Google is particularly popular in China because of its ability to search for pages in simplified Chinese characters. Altavista also has a Chinese-language capability, but Google not only provides links to web pages, but also to copies of those pages stored on Google's computers. Even if a server is blocked, its content can sometimes still be read.

China has its own search engines, but they do not provide access to web pages stored outside the country. The government would be far happier if foreign search engines followed the example of Yahoo!, an American company whose Chinese search facilities offer sanitised results. A search on Yahoo! in simplified Chinese for the banned Falun Gong found only one web site, that of an anti- Falun Gong group, together with more than 180 news items culled from the official Chinese media. This year Yahoo! signed a pledge circulated by China's government-backed Internet Society which commits signatories not to disseminate information that might threaten state security or social stability.

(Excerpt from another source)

TiCa2SiO6 (P4/mmm), uniaxially strained by -0.5% along [110] | DFT (PBE) | calculated min. direct gap 2.467 eV
Li7SbO6 (R3), under +3.6% shear between [1-100] and [11-20] | DFT (PBEsol) | calculated min. direct gap 3.815 eV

The authorities are becoming particularly worried about possible threats to stability in the run-up to the Communist Party congress in November, an event which this year will involve extensive leadership changes. The party does not want [persecuted] groups such as Falun Gong [to be seen or heard]. Determined users in China, though, will always find ways of skirting around controls. There are ways into Google other than by typing in the regular www.google.com - for instance, by using a numerical address.

An American think-tank, RAND, published a report last week on the Internet in China. It said that while China has done a remarkable job of finding counter-strategies to what it sees as the negative effects of the e-revolution, time is on the side of its opponents.